One Example of SCE
(Sold Conditionally with Excape Clause)
I am selling my property. If I accept an offer that is conditional on the buyer selling their home, can I still consider other offers?
This is an interesting and important question that both buyers and sellers should discuss with their salespersons to fully understand before entering negotiations.
By and large, a conditional offer is one that is contingent upon the buyer and/or seller fulfilling certain terms or performing certain actions, typically within a set period of time. If a conditional offer is accepted, it becomes a conditional agreement of purchase and sale.
If the conditions in the conditional agreement are waived, fulfilled or met, then the conditional agreement becomes a firm and binding agreement. At that point in time, generally speaking, both the buyer and seller are obligated to complete the transaction.

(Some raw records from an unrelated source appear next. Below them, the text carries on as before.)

Relaxed structures from a DFT study of interstitial H in amorphous In-Ga-Zn oxide (In:Ga:Zn = 5:1:3)

They can include metastable forms and reference structures, such as a clean host or a free molecule. Learned potentials proposed many of the starting structures, and made any amorphous part.

A periodic cell (Ga8HIn40O96Zn24, charge +1), relaxed in HSE06:
169
Lattice="12.8931 0 0 0 12.8931 0 0 0 12.8931" pbc="T T T"
H 8.737 5.677 0.051
O 7.569 3.081 0.163
O 4.188 10.074 0.154
O 7.303 10.777 0.241
Zn 9.211 1.934 0.398
O 5.884 7.943 0.383
O 12.091 8.435 0.538
In 1.562 4.776 0.665
O 4.238 2.608 0.911
In 6.189 1.627 1.012
O 12.277 2.845 1.016
O 3.381 5.834 0.972
O 9.095 8.481 1.035
In 3.849 7.878 1.177
O 8.212 0.66 1.476
O 12.74 5.737 1.533
Zn 0.593 7.638 1.476
O 9.511 5.569 1.561
Zn 0.996 11.722 1.621
O 6.203 5.412 1.689
Zn 7.194 8.895 1.683
Zn 4.498 11.202 1.717
In 10.838 9.764 1.756
O 5.47 12.835 1.946
O 1.238 0.731 2.018
In 7.915 4.177 2.023
Zn 2.822 1.848 2.087
O 9.622 2.885 2.119
In 11.208 4.319 2.247
In 4.418 4.364 2.197
In 7.512 11.7 2.182
Ga 12.551 1.614 2.381
O 2.326 3.738 2.355
Ga 9.383 7.177 2.379
O 2.055 8.085 2.531
O 6.015 10.209 2.595
O 12.571 10.7 2.627
O 2.704 11.161 2.59
O 11.229 0.437 2.83
O 6.339 2.864 2.879
O 9.283 10.688 2.861
O 4.668 7.882 3.11
O 7.853 7.784 3.24
O 10.723 8.045 3.285
In 9.255 1.155 3.402
In 6.205 6.546 3.556
O 12.511 2.957 3.658
In 1.445 9.782 3.739
O 3.703 1.401 3.8
Zn 1.215 4.113 3.846
Zn 5.549 0.498 3.987
O 7.706 5.069 3.972
O 7.417 12.891 4.028
O 10.906 5.262 4.097
O 4.484 5.335 4.158
In 2.933 7.028 4.237
In 2.782 12.46 4.245
Zn 9.314 9.289 4.353
In 5.187 9.617 4.422
In 11.625 11.905 4.374
In 12.158 6.822 4.532
O 1.176 5.871 4.55
O 0.299 8.562 4.848
In 7.01 3.226 4.892
O 0.993 11.564 4.915
O 4.628 11.637 4.947
O 9.028 2.611 4.971
O 3.16 9.132 4.957
O 7.31 9.963 5.2
O 9.785 12.89 5.167
O 10.745 10.262 5.335
Zn 10.304 4.055 5.441
Zn 8.309 5.949 5.546
Zn 0.002 2.392 5.58
O 1.707 3.279 5.597
O 5.933 7.612 5.646
In 8.075 11.82 5.732
O 5.705 1.862 5.824
In 3.576 2.325 5.756
O 12.235 0.606 5.865
O 8.809 7.73 6.103
O 2.854 0.417 6.222
O 6.788 4.713 6.414
O 3.103 6.685 6.37
In 5 5.845 6.479
Ga 7.252 8.649 6.483
In 12.142 9.259 6.488
Zn 1.987 5.025 6.582
O 11.798 7.063 6.623
In 10.271 1.301 6.709
O 11.474 3.106 6.752
Zn 2.871 8.614 6.83
O 9.441 5.077 6.907
In 0.915 12.543 6.879
O 3.877 3.978 6.985
In 4.284 11.849 7.092
O 6.466 12.136 7.142
O 12.503 11.051 7.645
O 9.062 11.664 7.623
O 8.523 2.037 7.744
O 1.126 8.694 7.7
O 4.259 9.78 7.675
In 6.463 1.291 7.79
In 9.948 7.043 7.759
In 7.941 4.267 8.145
Zn 11.947 4.267 8.183
O 0.888 5.17 8.232
O 7.244 9.246 8.194
O 1.077 1.253 8.319
O 2.297 11.694 8.288
O 10.929 8.85 8.379
In 0.01 7.091 8.504
O 4.598 0.546 8.566
O 5.247 5.728 8.565
Ga 4.606 3.996 8.685
In 10.662 10.918 8.655
O 10.928 0.842 8.815
In 7.434 11.266 8.899
O 6.22 3.129 8.956
Zn 2.743 0.673 9.093
O 11.213 5.833 9.065
O 8.368 6.344 9.149
In 1.057 10.224 9.142
Ga 12.561 1.481 9.359
Ga 4.446 9.702 9.47
Zn 7.242 7.895 9.577
O 7.264 0.393 9.665
In 9.095 1.373 9.766
O 3.335 3.358 9.819
O 12.546 3.256 9.9
O 8.677 3.565 10.095
In 1.563 4.473 10.176
O 2.728 6.308 10.194
O 5.631 11.01 10.222
Zn 4.637 6.394 10.267
O 0.415 8.262 10.294
O 5.305 8.261 10.307
O 12.205 10.819 10.34
O 9.46 11.669 10.338
Zn 5.339 0.167 10.435
O 2.808 9.88 10.372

If you would like to accept an offer that is conditional on the buyer selling their existing home, but would still like to consider other offers, there may be options available to you. I recommend that you discuss all of the options available to you, along with the benefits and risks, with your real estate salesperson.

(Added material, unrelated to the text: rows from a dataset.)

Si 0.47 2.759 1.105
Si 4.205 2.775 1.089
Si 6.067 5.906 1.45
Co -3.292 4.894 1.684
Co 0.46 4.938 1.774
Co 2.325 8.203 1.754
Co -1.405 1.617 1.895
Co 2.35 1.655 1.858
Co 4.159 4.9 1.929
Co -1.461 8.145 1.862
Si 0.482 0.57 2.634
Si -1.392 3.84 2.611
Si -3.32 7.044 2.609
Si 0.458 7.097 2.561
Si 4.176 7.127 2.606
Si 2.291 3.817 2.653
Si 6.075 3.768 2.694
Si -3.302 4.887 4.066
Si 0.456 4.888 4.102
Si 2.344 8.178 4.093
Si -1.441 1.608 4.186
Si 2.319 1.645 4.15
Si 4.182 4.89 4.203
Si -1.449 8.154 4.154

One such option may be the inclusion of an escape clause to help ensure that a buyer behind a conditional offer knows the property will still be marketed to other potential buyers. This strategy provides the original buyer the opportunity to waive or fulfil their conditions and make their agreement firm — or condition-free — before an offer from a new buyer can be accepted.
Typically, an escape clause would require the seller to notify the first buyer, in writing, by way of written notice, that there is a second agreement to sell the property to another buyer, and that they have a set period of time — 48 hours, for example — to waive or fulfil the conditions in their agreement, or to walk away from the purchase.
If the first buyer is unable to sell their home, or is unable or unwilling to waive the condition, then the original agreement becomes null and void. It is best to get this confirmed, in writing, by the first buyer. This provides a record of a mutual agreement that the conditional agreement is null and void, and the first buyer’s deposit can be returned.